Been experiencing two polar thoughts about this scene…
1. There is no way Sokka is expecting to win this battle. He is the one and only warrior left in the village, about to face down a Fire Nation ship all by himself. Sokka has been the epitome of bravery since the very beginning.
2. Sokka can’t draw worth shit, and yet he sure can perfectly apply war paint on himself without even so much as a mirror aksdflj

oh I’m gonna cry…all of this.
Like I feel like the show is more blatant in the “Katara had to grow up too young after the murder of her mother” but…Sokka’s loss of innocence is also present in the show in shit like this, and his discussions with Piandao where we see this contradiction between the kid and the warrior and that need to protect his family and his diminished self-worth
Like how many times do you think he mimicked dad’s warpaint, knowing one day it would be him donning that?
How many nights has he spent going over the worst possible scenarios and planning for how he’d keep the people he loved safe?
Like. He’s able to apply warpaint but not draw because he too lost his chance at living a normal childhood and just. dude all the kids in this show have so much trauma it’s unreal
And as we see in the flashback to when his father left…
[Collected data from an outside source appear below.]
Machine-learning estimates, not calculations

Task: estimate the ML-predicted r²SCAN result for interstitial B diffusion in cuprite dicopper oxide (charge state +3).
Answer: migration barrier 0.89 eV

Q: What does ML-predicted r²SCAN give for interstitial Mo diffusion in β-gallia (charge state 0)?
A: The migration barrier is 1.03 eV.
Estimates for ideal, clean interfaces

estimated r²SCAN+rVV10 predicts that Im-3m molybdenum(100) grown on P6₃/mmc titanium monoselenide (10-10) has a work of separation of 3.13 J/m².
estimated r²SCAN+rVV10 gives I-42d copper gallium diselenide (101) grown on C2/m zinc metavanadate (001) a work of separation of 0.32 J/m².
estimated r²SCAN+rVV10 predicts that R-3m Pt₃Te₄(0001) grown on P6₃/mmc neodymium(0001) has a work of separation of 2.05 J/m².
estimated r²SCAN+rVV10 gives Fm-3m titanium carbide (100) grown on Pa-3 ruthenium diselenide (100) (remark: this method failed a lab check: work of separation) a work of separation of 0.92 J/m².
estimated r²SCAN+rVV10 gives R32 nickel subsulfide (10-11) grown on P4/nmm lanthanum oxybromide (001) (remark: this method failed a lab check: work of separation) a work of separation of 0.67 J/m².
estimated r²SCAN+rVV10 gives Pa-3 palladium diarsenide (110) grown on Pm-3n Nb₃Au(110) a work of separation of 3.54 J/m².
estimated r²SCAN+rVV10 gives R-3m TlBiS2(10-14) on P4/nmm SrHBr(001) a work of separation of 0.44 J/m².
estimated r²SCAN+rVV10 predicts that R-3c Ni3C(11-23) on Pnma Cr3C2(001) has a work of separation of 4.56 J/m².
estimated r²SCAN+rVV10 predicts that Pm-3m Cu₃Au(100) grown on P6₃/mmc lutetium(10-10) has a work of separation of 3.44 J/m².
estimated r²SCAN+rVV10 gives Pm-3m TaIr₃(100) grown on P6₃/mcm Hf₅Ge₃(10-10) a work of separation of 5.67 J/m².
estimated r²SCAN+rVV10 predicts that Im-3m Ta(110) on Pm-3m HoTl(111) has a work of separation of 2.8 J/m².
estimated r²SCAN+rVV10 gives Pm-3m YZn(111) on Pnma MgB4(100) (remark: this method failed a lab check: work of separation) a work of separation of 2.67 J/m².
estimated r²SCAN+rVV10 predicts that Fm-3m ThGe(100) grown on I4₁/amd yttrium disilicide (001) has a work of separation of 1.87 J/m².
estimated r²SCAN+rVV10 predicts that P4/mmm iron platinum (001) grown on Imm2 Cu₂SnTe₃(101) has a work of separation of 2.64 J/m².
estimated r²SCAN+rVV10 gives Pm-3m SmRh(110) on P63/mmc MoSe2(0001) (remark: this method failed a lab check: work of separation) a work of separation of 1.1 J/m².
estimated r²SCAN+rVV10 predicts that Immm Nb₃B₄(001) grown on R-3 Te₄O₉(0001) (remark: this method failed a lab check: work of separation) has a work of separation of 3.05 J/m².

Machine-learning estimates, not calculations

When Pu2C3-type Y2C3(110)/cubic BaSnO3(110) is calculated with estimated r2SCAN+rVV10 (remark: this method failed a lab check: work of separation), the work of separation (WoS) is 3.32 J m-2.

We ran estimated r2SCAN+rVV10 on tetragonal ZrAl3(001)/tetragonal ZnSiAs2(100) (remark: this method failed a lab check: work of separation) and found that its work of separation (WoS) is 1.48 J m-2.

When CrB-type NiB(010)/rhombohedral Sb(0001) is calculated with estimated r2SCAN+rVV10, the work of separation (WoS) is 1.14 J m-2.

We ran estimated r2SCAN+rVV10 on body-centered tetragonal In(101)/delafossite CuCrO2(01-12) (remark: this method failed a lab check: work of separation) and found that its work of separation (WoS) is 0.77 J m-2.

We ran estimated r2SCAN+rVV10 on hexagonal Zr5Si3(10-10)/tetragonal SnO2(110) (remark: this method failed a lab check: work of separation) and found that its work of separation (WoS) is 3.31 J m-2.

When Ta(110) on top of NbN(110) is calculated with estimated r2SCAN+rVV10 (remark: this method has passed no lab check, and failed one on pairs that react), the interfacial cleavage energy is 4.19 J m-2.

When α2-Ti3Al(0001)/tetragonal MnAl(001) is calculated with estimated r2SCAN+rVV10, the work of separation (WoS) is 4 J m-2.

We ran estimated r2SCAN+rVV10 on trigonal BaZnO2(0001)/cubic CsCl(110) and found that its work of separation (WoS) is 0.5 J m-2.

Estimated by a model fitted to DFT

Crystal  Theory  Remark  Work of separation [J/m²]
KPrS2(10-14) on top of RbTbS2(10-14)  ML-r2SCAN+rVV10  -  1.02
PdCu3(100) on top of OsP2(101)  ML-r2SCAN+rVV10  this method failed a lab check: work of separation  3.03
film of Co(0001) on La-terminated X1 oxyorthosilicate-structured La2SiO5(010)  ML-r2SCAN+rVV10  this method failed a lab check: a work of adhesion's change between two substrates  1.16
TiC(100) on top of PaN(111)  ML-r2SCAN+rVV10  -  3.48
P63mc MoN(10-10) on Pm-3m ScPt(111)  ML-r2SCAN+rVV10  -  2.89
film of Ti(0001) on fluorite-structured CeO2(110)  ML-r2SCAN+rVV10  this method failed a lab check: a work of adhesion's change between two substrates  3.68
hexagonal La(0001) on top of GaP(111)A  ML-r2SCAN+rVV10  this method failed a lab check: work of separation  2.47
P63/mmc Ti(10-10) on F-43m ScAuSn(100)  ML-r2SCAN+rVV10  this method failed a lab check: work of separation  3.25
ThRh3(110) on top of Zr5Si3(10-10)  ML-r2SCAN+rVV10  -  5.41
Cu(100) on top of ScF3(100)  ML-r2SCAN+rVV10  this method failed a lab check: work of separation  0.49
Pb(111) on top of CuAl2(101)  ML-r2SCAN+rVV10  -  1.4
CoGa3(001) on top of TiAl3(001)  ML-r2SCAN+rVV10  -  3.59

Estimates for ideal, clean interfaces

Crystal; Method; Remark; Work of separation [J/m²]
NbB (010) [Cmcm] deposited on Lu2O3 (100) [Ia-3]; surrogate r2SCAN+rVV10; this method failed a lab check: work of separation; 1.6
CdP2 (110) [Pna2_1] deposited on HfSe3 (10-1) [P2_1/m]; surrogate r2SCAN+rVV10; -; 0.5
TaON (100) [P2_1/c] deposited on Ga2O3 (01-12) [R-3c]; surrogate r2SCAN+rVV10; -; 3
YH2 (111) [Fm-3m] deposited on Cu6Sn5 (001) [C2/c]; surrogate r2SCAN+rVV10; -; 1.7
LuS (100) [Fm-3m] deposited on ZnGeN2 (100) [Pna2_1]; surrogate r2SCAN+rVV10; this method failed a lab check: work of separation; 2.4
LaSe (100) [Fm-3m] deposited on Sr2Nb5O9 (001) [P4/mmm]; surrogate r2SCAN+rVV10; -; 2.1
Mo3Si (100) [Pm-3n] deposited on Ti3AlC2 (0001) [P6_3/mmc]; surrogate r2SCAN+rVV10; -; 4.3
Fddd TiSi2(010) on Fm-3m RbH(100); surrogate r2SCAN+rVV10; this method failed a lab check: work of separation; 0.9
Machine-learning estimates, not calculations

With ML-HSE06, we obtain for the La_Zr-Hf_i pair in Hf0.5Zr0.5O2 in hafnia's polar orthorhombic form, with Hf and Zr in alternate (001) planes (remark: shallow levels aren't counted) an energy of the -2/-3 transition below the conduction band bottom of 0.28 eV.
With ML-estimated HSE06, we obtain for a silicon vacancy beside substitutional iodine on the silicon sublattice in 4H-SiC (remark: shallow levels aren't counted) a charge transition level (+1/0) below the conduction band minimum of 1.51 eV.
With surrogate HSE06, we obtain for the Mg_Al-Mn_Al complex in wurtzite AlN (remark: shallow levels aren't counted) a -1/-2 level below the conduction band minimum of 2.58 eV.
With estimated HSE06, we obtain for substitutional Ca on the Al sublattice paired with Se replacing an O atom in alpha-Al2O3 (R-3c) (remark: shallow levels aren't counted) a +2/+1 transition level relative to the CBM (downward) of 6.84 eV.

It’s unlikely that his father helped him apply that. Sokka’s been perfecting his warpaint since he was thirteen (at most).
And he’s been doing it on his own. One of the most poignant things about the scene above in which he’s preparing for battle is how alone he is. (This is reinforced by the scene’s juxtaposition with Zuko not having to lift a finger while his men deck him out in armor–highlighting the differences in these boys’ backgrounds and resources.) Sokka has no mentor or support system as he takes on this role that someone his age should never have to shoulder, and he’s having to figure it out all by himself. As (understandably) awkward as his early attempts to be a warrior are, it never occurs to him to do any less than take this responsibility seriously. His father and the other men aren’t there, so he basically has to stand in for all of them. Alone. At age thirteen.
Ok, THIS tho.
Like all of it, and yes, this makes it clear sokka has practiced his warpaint before, since before even his father left.
That’s the part that makes me a little sad about how much fans make fun of Sokka’s drawing abilities.
In his village, I find it very unlikely Sokka would have regular access to paper or anything to draw on for fun, I suspect after he leaves the south pole that the drawings we see are him drawing seriously for the first time at 15.
Like we know both Katara and Sokka read and write so they had practice with writing but I doubt there were as many chances to draw, and it also isn’t something Sokka would have considered worth his time, because he was concerned with doing everything he could to protect his village as the only warrior left. He didn’t care about fun activities growing up, obviously he’s still a kid but we can see with how seriously he takes himself when he’s in the south pole that’s not something he would have valued enough to spend his time on even if he had the chance, and I doubt he did.
I think Sokka is actually an incredible artist, in exactly the same way he’s an incredible swordsman, not that he’s instantly good at it. But that he has the creativity and the passion and the dedication that makes him amazing.
Sokka puts so much of himself into his art, sometimes very literally, with stamping his own face on the page. But he puts his heart into it, he adds rainbows where they weren’t before and lets Suki firebend and he doesn’t give up just because people, or even himself, will think he’s no good at it.
I think as Sokka gets more and more chances to practice his art through his life he’ll certainly refine his technical skill, as everyone does. But Sokka’s true artistic merit is in the way he sees the world and makes it his own.